WebArbiter-4B-Qwen3: A Principle-Guided Reasoning Process Reward Model
WebArbiter-4B-Qwen3, developed by ZYao720, is a 4 billion parameter reasoning Process Reward Model (PRM) specifically designed for web agents. Built upon the Qwen3-4B architecture, this model excels at evaluating web agent actions by generating structured, interpretable justifications.
Key Capabilities
- Parameter-efficient performance: Achieves an Avg. BoN Acc of 72.55% on WebPRMBench, closely approaching the performance of 7B parameter models with roughly half the size.
- Reasoning as reward: Formulates step-level reward modeling as structured text generation, producing auditable reasoning chains with
<State>, <Criteria>, <Analysis>, and <Answer> outputs. - Principle-inducing evaluation: Dynamically derives evaluation principles based on user intent and the current page state.
- Two-stage training: Utilizes reasoning distillation from an o3 teacher (SFT) followed by Reinforcement Learning with Verifiable Rewards (GRPO).
Good For
- Evaluating web agent actions: Determines which of two candidate actions better advances a user's task given a web state.

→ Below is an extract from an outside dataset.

Calculated properties

Within transition-state theory on rev-vdW-DF2//r2SCAN+rVV10, MoOCl4 adsorbed on a full inhibitor layer of aniline (bound by aniline → C6H6N* + ½ H2; 4.5 per nm²), less one molecule per cell, on bare TiN(100) (1.78 nm² cell, gas at 10 Pa) (remark: not checked against measurements; with estimated vibrations) is found to have a log10(equilibrium coverage) of the molecularly adsorbed species at 400 °C, as a fraction of sites and with reactions neglected of 0.0. H2 adsorbed on clean (100) facet of Cu (1.01 nm² cell, gas at 10 Pa) was studied in transition-state theory on optB88-vdW//r2SCAN+rVV10 (remark: not checked against measurements), where its log10(equilibrium coverage) of the molecularly adsorbed species at 250 °C, as a fraction of sites and with reactions neglected equals -10.3. (1-ethyl-1,4-cyclohexadiene)(ethylbenzene)ruthenium adsorbed on a full inhibitor layer of bis(dimethylamino)dimethylsilane (bound by SiMe2(NMe2)2 + H* → SiC4H12N* + C2H7N; 2.1 per nm²) on amorphous SiO$_2$ film surface with an areal OH density of 4.1/nm² (1.45 nm² cell, gas at 10 Pa) was studied in transition-state theory on r2SCAN+rVV10 (remark: not checked against measurements; one patch of a glass that a learned potential made; the slab has a lower form; with estimated vibrations), where its log10(equilibrium coverage) of the molecularly adsorbed species at 250 °C, as a fraction of sites and with reactions neglected equals -7.8. Tetrakis(dimethylamido)hafnium adsorbed on a full inhibitor layer of methanesulfonic acid (bound by MeSO3H + NH2* → CH3SO3* + NH3; 3.4 per nm²) on amorphous Si$_3$N$_4$, surface groups: 4.3 NH$_2$/nm² + 4.3 NH/nm² (1.16 nm² cell, gas at 10 Pa) was studied in transition-state theory on ωB97M-V//r2SCAN+rVV10 (remark: not checked against measurements; one patch of a glass that a learned potential made; the slab has a lower form; with estimated vibrations), where its log10(equilibrium coverage) of the molecularly adsorbed species at 250 °C, as a fraction of sites and with reactions neglected equals -10.9. Aniline adsorbed on amorphous Al$_2$O$_3$ film surface with an areal OH density of 7.2/nm² (1.11 nm² cell, gas at 10 Pa) was studied in transition-state theory on ωB97M-V//r2SCAN+rVV10 (remark: not checked against measurements; one patch of a glass that a learned potential made; the slab has a lower form), where its log10(equilibrium coverage) of the molecularly adsorbed species at 250 °C, as a fraction of sites and with reactions neglected equals -0.3. Tetrakis(ethylmethylamido)hafnium adsorbed on a full inhibitor layer of acetylacetone (enol) (bound by Hacac → C5H7O2* + ½ H2; 2.7 per nm²), less one molecule per cell, on clean (110) facet of W (1.48 nm² cell, gas at 10 Pa) was studied in transition-state theory on r2SCAN+rVV10 (remark: not checked against measurements; with estimated vibrations), where its log10(equilibrium coverage) of the molecularly adsorbed species at 250 °C, as a fraction of sites and with reactions neglected equals -7.1. Tricarbonyl(trimethylenemethane)ruthenium adsorbed on a full inhibitor layer of butanethiol (bound by BuSH + OH* → C4H9S* + H2O; 3.1 per nm²), less one molecule per cell, on amorphous Ta2O5 with 4.7 OH per nm² (1.27 nm² cell, gas at 10 Pa) was studied in transition-state theory on ωB97M-V//r2SCAN+rVV10 (remark: not checked against measurements; one patch of a glass that a learned potential made; the slab has a lower form; with estimated vibrations), where its log10(equilibrium coverage) of the molecularly adsorbed species at 250 °C, as a fraction of sites and with reactions neglected equals -4.3. Within transition-state theory on rev-vdW-DF2//r2SCAN+rVV10, H2O adsorbed on a full inhibitor layer of hexanethiol (bound by HexSH → C6H13S* + ½ H2; 5.7 per nm²) on clean (0001) facet of Ru (1.57 nm² cell, gas at 10 Pa) (remark: r2SCAN+rVV10 missed its lab check on layers' densities and losses) is found to have a log10(equilibrium coverage) of the molecularly adsorbed species at 250 °C, as a fraction of sites and with reactions neglected of -9.4. Tetrakis(dimethylamido)molybdenum adsorbed on a full inhibitor layer of bis(dimethylamino)dimethylsilane (bound by SiMe2(NMe2)2 → SiC6H17N2* + ½ H2; 2.0 per nm²) on clean (110) facet of Mo (1.54 nm² cell, gas at 10 Pa) was studied in transition-state theory on rev-vdW-DF2//r2SCAN+rVV10 (remark: not checked against measurements; its electronic state is in doubt; with estimated vibrations), where its log10(equilibrium coverage) of the molecularly adsorbed species at 250 °C, as a fraction of sites and with reactions neglected equals -11.1. Tricarbonyl(trimethylenemethane)ruthenium adsorbed on a full inhibitor layer of bis(dimethylamino)dimethylsilane (bound by SiMe2(NMe2)2 + H* → SiC4H12N* + C2H7N; 1.7 per nm²) on amorphous HfO$_2$ film surface with an areal OH density of 6.7/nm² (1.19 nm² cell, gas at 10 Pa) was studied in transition-state theory on rev-vdW-DF2//r2SCAN+rVV10 (remark: not checked against measurements; one patch of a glass that a learned potential made; with estimated vibrations), where its log10(equilibrium coverage) of the molecularly adsorbed species at 250 °C, as a fraction of sites and with reactions neglected equals -10.7.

- Guiding trajectory search: Provides a robust reward signal for techniques like Best-of-N sampling or tree search in web agent execution.
- Interpretable feedback: Generates clear, structured explanations for action preferences, enhancing transparency and debugging.
- Resource-efficient deployment: Offers strong performance at a 4B parameter scale, making it suitable for environments with computational constraints.